The Zindex Illusion or How to Sell A Housing Report Without Using Actual Home Sales


Zillow’s Zindex does not include recent home sales, yet it professes to be a reliable indicator of home values.

From Zillow’s May 6, 2008 Press Release:

Home values in the first quarter of 2008 fell 1.6 percent from the fourth quarter and 7.7 percent from the year-ago quarter, marking the most significant year-over-year decline in the past 12 years*. (emphasis added)

From Stan Humpries post at the Zillow Blog:

Conditions continued to worsen in Q1 as U.S. home values continued their slide down with the Zindex posting a 7.7% year-over-year decline. (emphasis added)

Sounds like serious stuff, this Zindex. It’s not. It’s a statistical sleight of hand– a Zillow illusion– a Zillusion, if you will. Why? Because a Zindex does NOT contain actual home sales. That’s right.

Not a single home sale is included in the Zindex as a data point.

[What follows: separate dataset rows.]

Calculated properties

Q: What does r2SCAN give for Mg4 N1 O5 Ti2 (P-3m1)?
A: The average volume per atom is 9.4 Å3/atom.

First-principles data

Q: What does DFT (PBEsol) give for MnBa₂HgO₄ (No. 123)?
A: The atomic volume is 18 Å3/atom.

Q: What does HSE06@PBE give for Bi₂AuAgK₄ (No. 12) (+1% equibiaxial strain in (100))?
A: The theoretical Eg^dir is 1.613 eV.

## amorphous Hf76Y18Si6 oxide
r2SCAN+rVV10 results
remark: a learned potential made the glass
mass per unit volume: 8.423 g cm⁻³
E: 144.828 GPa
average coordination number of the cations: 6.299
average bond length d_avg: 2.126 Å
per-atom formation energy: -3.721 eV per atom

## amorphous Fe84B16
r²SCAN results
remark: a learned potential made the glass
volumetric mass density: 7.41 g cm⁻³

## amorphous Si57Mg43 oxide
r2SCAN+rVV10 results
remark: a learned potential made the glass
volumetric mass density: 2.67 g cm⁻³

## amorphous Ge38S36Te26
r2SCAN+rVV10 results
remark: a learned potential made the glass
mass per unit volume: 4.157 g cm⁻³
E: 24.229 GPa
average number of nearest neighbors per atom: 2.763
average bond length d_avg: 2.431 Å
per-atom formation energy: -0.128 eV per atom

## amorphous Fe56Co20B16Ta8
r²SCAN results
remark: a learned potential made the glass
volumetric mass density: 8.84 g cm⁻³

## amorphous Si63B22Zn15 oxide
r2SCAN+rVV10 results
remark: a learned potential made the glass
volumetric mass density: 2.52 g cm⁻³

## amorphous SnO2-In2O3 (30.7 mol% In2O3, balance SnO2)
r2SCAN+rVV10 results
remark: a learned potential made the glass
mass per unit volume: 6.723 g cm⁻³
E: 125.377 GPa
average coordination number of the cations: 5.866
average bond length d_avg: 2.112 Å
per-atom formation energy: -1.778 eV per atom

## amorphous S56.9Se22.1Ge21
a learned potential results
density (d): 2.728 g cm⁻³
total atomic number density: 32.241 atoms/nm³
average number of nearest neighbors per atom: 2.427

## amorphous Ge21As20S59
r2SCAN+rVV10 results
remark: a learned potential made the glass
volumetric mass density: 3.01 g cm⁻³

## amorphous SnO2-ZnO-HfO2 (molar ratio 66:27:7)
r2SCAN+rVV10 results
remark: a learned potential made the glass
volumetric mass density: 6.63 g cm⁻³

## amorphous La2O3-SiO2-TiO2 (molar ratio 32.5:59.6:7.9)
a learned potential results
density (d): 4.567 g cm⁻³
total atomic number density: 67.855 atoms/nm³
average coordination number of the cations: 5.720

## amorphous Si60La24Al16 oxynitride with 59% N
r2SCAN+rVV10 results
remark: a learned potential made the glass
volumetric mass density: 4.06 g cm⁻³

## amorphous Fe64B25Ge11
r²SCAN results
remark: a learned potential made the glass
mass per unit volume: 7.287 g cm⁻³
average number of nearest neighbors per atom: 11.675
average bond length d_avg: 2.446 Å
per-atom formation energy: 0.011 eV per atom

## amorphous HfO2-La2O3 (molar ratio 95.8:4.2)
r2SCAN+rVV10 results
remark: a learned potential made the glass
mass per unit volume: 9.317 g cm⁻³
E: 151.402 GPa
average coordination number of the cations: 6.668
average bond length d_avg: 2.151 Å
per-atom formation energy: -3.743 eV per atom

## amorphous Si0.95B0.05O0.28N1.13
r2SCAN+rVV10 results
remark: a learned potential made the glass
mass per unit volume: 2.941 g cm⁻³
E: 223.947 GPa
average coordination number of the cations: 3.968
average bond length d_avg: 1.714 Å
per-atom formation energy: -1.365 eV per atom

## amorphous B2O3-Al2O3-SiO2 (molar ratio 39.2:27.5:33.3)
r2SCAN+rVV10 results
remark: a learned potential made the glass
volumetric mass density: 2.27 g cm⁻³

Calculated properties

r2SCAN+rVV10 predicts that ZnSe<sub>2</sub> (110) (Pa-3) with a ScSi (111) (Cmcm) overlayer (remark: this method failed a lab check: work of separation) has a work of separation of 1.85 J/m².
HSE06+SOC gives the junction between In<sub>0.375</sub>Al<sub>0.625</sub>P and Ge (substrate: MgS(110)) (remark: this method failed a lab check: barrier for electrons) an electron barrier from the first layer into the second of -0.088 eV.
r2SCAN+rVV10 predicts that Cd (10-10) (P6<sub>3</sub>/mmc) with a TaC (100) (Fm-3m) overlayer has a work of separation of 1.19 J/m², a shortest distance across of 2.45 Å and a contact potential of -0.39 eV.
r²SCAN gives C54-TiSi<sub>2</sub>(010) contact on Si(001) with Se_Si at the interface (sheet concentration of 1.35×10¹⁴ atoms/cm²) (remark: an idealized interface; this method failed its lab check) a shift of the electron barrier (doped less clean) of -0.03 eV.
r2SCAN+rVV10 gives monolayer PtSe2 on Ru(10-11) a unrelaxed work of separation of 2.145 J/m², a spacing of 2.024 Å, a work function of the contact of 5.040 eV and a change of vacuum level on adding the sheet of 0.036 eV.
r2SCAN+rVV10 predicts that P63/mmc Pt2B(0001) on Pca21 HfO2(210) has a shortest distance across of 2.05 Å and an interface dipole of 0.67 eV.
r2SCAN+rVV10 with HSE06 band edges gives Ir(001) on HfGeO4(112) (scheelite structure) an electron barrier of 3.02 eV.
r2SCAN+rVV10 with HSE06 band edges gives the LaOF (001) (P4/nmm)/Ca<sub>4</sub>Bi<sub>2</sub>O (001) (I4/mmm) heterointerface a valence offset (film less substrate) of -4.08 eV and a conduction offset (film less substrate) of 1.39 eV.
r²SCAN predicts that Pd5In3 on diamond(111) has an interface energy of 4.51 J/m².
As measured, the interface of Ge with CdS has a valence band offset of 1.75 eV (Ge's edge is the higher) and a conduction band offset of 0 eV (in size, amorphous Ge on cleaved CdS, photoemission). HSE gives F-43m CdS(110) on Fd-3m Ge(110), fit 3 (remark: this method missed its lab check) a valence offset (film less substrate) of -2.12 eV and a conduction offset (film less substrate) of -0.72 eV.
r²SCAN predicts that ScNi<sub>2</sub>Ga on a c-BN (110) substrate has an interface energy of 2.97 J/m².
r²SCAN gives crystalline VAlN<sub>2</sub>/amorphous ZrO<sub>2</sub>, with 7 interfacial O atoms per nm² (remark: a learned potential made the glass; this method failed its lab check) an effective work function of 4.866 eV.
r2SCAN+rVV10 gives SrBi<sub>2</sub>Ta<sub>2</sub>O<sub>9</sub> (100) (Cmc2<sub>1</sub>) with a HfW<sub>2</sub> (100) (Fd-3m) overlayer a shortest distance across of 1.99 Å and an interface dipole of -1.84 eV.
r2SCAN+rVV10 with HSE06 band edges predicts that the CaZnF<sub>4</sub> (101) (I4<sub>1</sub>/a)/WS<sub>2</sub> (0001) (P6<sub>3</sub>/mmc) heterointerface has a valence offset (film less substrate) of -4.46 eV and a conduction offset (film less substrate) of 1.86 eV.
HSE06+SOC gives the junction between Al<sub>0.125</sub>Ga<sub>0.875</sub>As<sub>0.5</sub>Sb<sub>0.5</sub> and In<sub>0.625</sub>Al<sub>0.0625</sub>Ga<sub>0.3125</sub>As (substrate: InP(001)) a hole barrier from the first layer into the second of 0.318 eV and a computed second layer's gap of 0.630 eV.
r2SCAN+rVV10 gives F-43m GaP(110) on F-43m GaAs(110) (remark: this method missed its lab check) a conduction offset (film less substrate) of 0.32 eV.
Simulation summary

The B-F pair (interstitial B and F on Cu's site) in Cu in Fm-3m (108-site supercell, 1.42 Å apart, sharing no host neighbours, B beside 4 Cu) was studied in r²SCAN, where its offset Δr(F) from the lattice site equals 0.52 Å.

First-principles data

formula & space group & system & theory & remark & result \\
\hline
Al$_{2}$GeTe$_{4}$ & No. 82 & conduction electrons & r2SCAN + SOC & The undoped crystal's own electrons and holes change the coefficient by 10 μV/K or more up to 10¹⁸ per cm³ at 600 K and up to 10¹⁹ at 900 K, and the second set's often at heavier doping and lower temperature too. Those values hang on the gap, and on giving electrons and holes the same relaxation time. r2SCAN usually makes a gap too narrow. HSE06 gives these bands a gap of 0.88 eV & maximum S²σ/τ at 300 K 6.3 ×10¹⁰ W/(m K² s); maximum S²σ/τ at 600 K 21 ×10¹⁰ W/(m K² s); maximum S²σ/τ at 900 K 40 ×10¹⁰ W/(m K² s) \\
Ca2ScSbO6 & P21/c & at 300 K & r2SCAN meta-GGA & - & lattice thermal conductivity κ$_{L}$ of an individual 100 nm crystallite along the a axis 4.5 W m-1 K-1; b-axis lattice thermal conductivity of a single 100 nm grain 4.6 W m-1 K-1; c-axis κ$_{ph}$ within one 100 nm crystallite 4.9 W m-1 K-1 \\
Sn$_{2}$Mg$_{2}$As$_{3}$P & No. 5 & - & r2SCAN and r2SCAN+rVV10 & signs depend on the cell's orientation & EO coefficient r61 -2.68 pm/V; EO coefficient r43 2.62 pm/V; EO coefficient r12 -2.55 pm/V; EO coefficient r32 2.50 pm/V; EO coefficient r41 2.46 pm/V; EO coefficient r63 2.27 pm/V \\
AlBiBr$_{6}$ & No. 2 & - & r2SCAN+rVV10 & - & vibrational free energy at 50 K 22 meV/atom; vibrational free energy at 100 K 13 meV/atom; vibrational free energy at 200 K -18 meV/atom; vibrational free energy at 298 K -59 meV/atom; vibrational free energy at 600 K -231 meV/atom; vibrational free energy at 1000 K -519 meV/atom \\
B20 MnGe & - & T/K = 300 & r2SCAN meta-GGA & - & median mean free path of heat-carrying phonons 30 nm; median heat-carrier speed 2.5 km/s; τ$_{median}$ of heat-conducting phonons 8.6 ps \\
SnPO$_{4}$ & No. 12 & - & r2SCAN meta-GGA & has imaginary modes; without LO-TO splitting & maximum zone-center phonon frequency (no LO-TO splitting) 1185 1/cm \\
W2O3I4 & P2/m & - & r2SCAN+U+rVV10 & has imaginary modes; may be too low, without LO-TO splitting & ω$_{max}$ 898 1/cm \\
SnS & Cmcm & - & HSE06 + SOC & - & Seebeck coefficient S of the undoped material at 900 K -379 μV K⁻¹ \\
L12 Cu3Al & Pm-3m & - & r2SCAN meta-GGA & - & plasma frequency 9.0 eV; rms Fermi velocity 1.15 ×10⁶ m/s; D(E$_{F}$) including both spins 0.28 per eV per atom; λ 0.28; electron–phonon transport coupling constant λ$_{tr}$ 0.30; λ$_{tr}$-weighted median phonon energy 17 meV \\
ZnSr$_{2}$AsP & No. 36 & - & r2SCAN+rVV10 and r2SCAN & - & maximum longitudinal piezoelectric modulus e 0.96 C m⁻²; maximum d$_{33}$ over all directions 62.7 pC/N; largest shear piezoelectric strain coefficient 117 pC/N; absolute hydrostatic piezoelectric constant d$_{h}$ 7.8 pC/N; maximum g$_{33}$ over all directions 178 mV m/N; (k_t²)_max 8.0 % \\
NbFeO$_{3}$F & No. 11 & T/K = 300 & r2SCAN+U & - & phonon thermal conductivity 2.9 W m-1 K-1; lattice thermal conductivity κ$_{pure}$ of isotopically pure material 2.9 W m-1 K-1; lattice thermal conductivity κ$_{L}$ for 100 nm grains 2.4 W m-1 K-1; thermal diffusivity due to phonons 1.1 mm²/s; volumetric specific heat at constant volume 2.61 MJ/(m³ K); C$_{v}$-weighted anharmonic phonon linewidth as % of frequency 5.8 \\
IrZnBa$_{2}$O$_{6}$ & No. 225 & - & r2SCAN meta-GGA & - & ω$_{max}$ 732 1/cm; ⟨ω$_{ph}$⟩ 287 1/cm; Debye temperature from the first moment of the phonon density of states 551 K; max. phononic bandgap width 69 1/cm; zero-point energy correction 53.4 meV/atom; specific heat c$_{v}$ at 298 K 0.329 J/g·K \\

Simulation summary

formula, space group, theory, remark, formation energy [eV/atom]
Au5NiAs, P4/mmm, optB88-vdW, doubtful: it includes the strain energy of another functional's geometry, 0.2
Sc4CoCu2Ga, R-3m, r2SCAN+rVV10, -, -0.4
TiRuFeGe, F-43m, SCAN+rVV10, -, -0.7
ScTaCoZn, P4mm, r²SCAN, -, -0.1
BeZnSiGeAs4, P1, r²SCAN, -, -0.3
Zr2Fe2In, P4/mbm, r²SCAN, doubtful, -0.2
Fe2CoNi, P-6m2, MACE-MPA-0 (machine-learned potential), -, 0.0
LiIr2AuO6, R3, PBEsol, -, -0.7
TaW5Mo, Fmm2, optB88-vdW, doubtful: it includes the strain energy of another functional's geometry, 0.0
Mg3BN3, P4/mmm, RPA@r2SCAN, doubtful: it includes the strain energy of another functional's geometry, -1.0
Sc3WHf3N8, R-3m, BLYP, doubtful: it includes the strain energy of another functional's geometry, -1.8
Sc4SnAsTe2, P2/m, MACE-MPA-0 (machine-learned potential), -, -1.1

Simulation summary

Q: What does PET-OMat-S+D3(BJ) (machine-learned potential) give for monoclinic ordered In0.6Al0.4P0.8Sb0.2 (space group Cm)?
A: The lowest q = 0 optical phonon frequency ν_opt (minus sign if imaginary) is 38.23 cm-1.

Task: estimate the DFT (LDA) result for Sn_{Ge}^{0} (next to 3 Si) in monoclinic ordered SnSi1.5Ge1.5C (space group Cm) (30-atom cell, from the pure elements).
Answer: energy of formation 0.84 eV

Q: What does DFT (PBEsol) give for monoclinic GaIn2Sc3N6 (space group C2/m) (remark: doubtful: it includes the strain energy of another functional's geometry)?
A: The energy of mixing ΔE_mix (reference states: ScGaN2 and ScInN2, both in space group P4/mmm) is 2.977 meV atom⁻¹.

Task: estimate the r2SCAN+D3(BJ) result for Cd_{Ga} in monoclinic GaIn2Sb3 (space group Cm) (1 in 5) (remark: doubtful: it includes the strain energy of another functional's geometry).
Answer: substitutional energy 0.46 eV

{"formula": "Rb2Tl2Se3", "sg": "C2/m", "xc": "r²SCAN+rVV10", "electrons per atom (filled shells, Rb 4p)": 6.0, "band centre from the valence band top (filled shells, Rb 4p) [eV]": -11.21, "electrons per atom (filled shells, Tl 6s)": 1.6, "band centre from the valence band top (filled shells, Tl 6s) [eV]": -5.30, "electrons per atom (filled shells, Tl 6p)": 1.3, "electrons per atom (filled shells, Se 4p)": 4.7}
{"formula": "V3Pd", "sg": "Cmmm, No. 65", "xc": "r²SCAN", "interband ε2 (3 eV)": 23, "interband ε2 (5 eV)": 7.9}
{"formula": "RbLiThSe3", "sg": "Cmcm, No. 63", "xc": "r²SCAN+rVV10", "distance to the next valence band [eV]": 0.00}
{"formula": "Ca2Au3ZnSi4", "sg": "P-4m2", "xc": "r²SCAN", "mean interband ε2 from 800 to 2500 nm": 28}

OsInO4 (P2/c, #13) was studied in DFT (r2SCAN), where its net magnetization equals 0.0 μB/atom. Hf2Zn3Al (R-3m) was studied in DFT (r2SCAN) (remark: the magnetic order is undecided), where its net magnetization equals 0.0 μB/atom. La4YN5 (I4/m) was studied in DFT (r2SCAN), where its net magnetization equals 0.0 μB/atom. Within DFT (r2SCAN), Ti3VN4 (Pm-3m) is found to have a net magnetization of 0.0 μB/atom. Within hybrid DFT (HSE06), Sr3Zr2O7 (Ccce) is found to have a net magnetization of 0.0 μB/atom. Within hybrid DFT (HSE06), Mo6Th2SrK2O24 (P-1, #2) is found to have a net magnetization of 0.0 μB/atom. ZnRhTi (P-3m1, #164) was studied in DFT (r2SCAN), where its net magnetization equals 0.0 μB/atom. Al3Zn2Y3 (Cmcm, #63) was studied in DFT (r2SCAN), where its net magnetization equals 0.1 μB/atom. GaAl4Sb5 (R3m) was studied in DFT (r2SCAN), where its net magnetization equals 0.0 μB/atom. K3SbSeS3 (Cmc2_1, #36) was studied in DFT (r2SCAN), where its net magnetization equals 0.0 μB/atom. pyrochlore Hg2Sb2O7 was studied in r2SCAN+rVV10, where its net magnetization equals 0.0 μB/atom. TiZrTe4 (P2/m, #10) was studied in r2SCAN+rVV10, where its net magnetization equals 0.0 μB/atom.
Q: What does r²SCAN give for Th3Au [P4/mmm]?
A: The volume is 29 Å³ per atom.

Q: What does r2SCAN+rVV10 give for La2IrAu [Fm-3m]?
A: The volume is 24 Å³ per atom.

Q: What does r2SCAN+rVV10 give for K3CuO2 [I4/mmm]?
A: The volume is 21 Å³ per atom.

Task: estimate the PBEsol result for SrAl2GeO6 [P-1].
Answer: volume 12 Å³ per atom

Q: What does r²SCAN give for Tl3SeBr [Pnma]?
A: The volume is 34 Å³ per atom.

Q: What does r²SCAN give for Cu5Zn3S6 [Cm]?
A: The volume is 17 Å³ per atom.

Q: What does r²SCAN give for Li3InO3 [P-31m]?
A: The volume is 10 Å³ per atom.
Experiment gives Li3InO3 (P-3c1) a volume of 9.91 Å³/atom (diffraction).

Q: What does PBE0 give for Bi2Si6O15 [P63/m]?
A: The volume is 14 Å³ per atom.

Task: estimate the PBE result for AlB2-type ThAl2.
Answer: volume 23 Å³ per atom
Experiment gives it a volume of 23.13 Å³/atom (diffraction).

Q: What does r²SCAN give for BaCu4S3 [Cmcm]?
A: The volume is 18 Å³ per atom.
Measurements on it find a volume of 18.24 Å³/atom (diffraction).

Task: estimate the r2SCAN+rVV10 result for TlInCl6 [C2/m].
Answer: volume 26 Å³ per atom

Q: What does r2SCAN+rVV10 give for TiNF [R-3m]?
A: The volume is 11 Å³ per atom.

So what exactly is in this Zindex stew? Nothing but zestimates and boiled potatoes (those folks who proclaim the Zindex as an authoritative housing value report). For those who don’t know it, zestimates are NOT home values, despite what Mr. Humphries writes or Zillow publishes.

Zestimates are Zillow estimates of home market values based on computer calculations which depend in large part on data from the local tax assessor’s office, which data may be outdated, incomplete or outright wrong (neither the computer nor the Zillow stat man visit your home). Zestimates are, thus, inherently erroneous– to what degree is unknown— the zestimate’s degree of error is not determined UNTIL a home is actually sold. This is a key point– the actual sale determines the zestimate’s worth as a home value indicator— it is the actual home sale which creates the error rate that Zillow touts as a measure of a zestimate’s accuracy and reliability.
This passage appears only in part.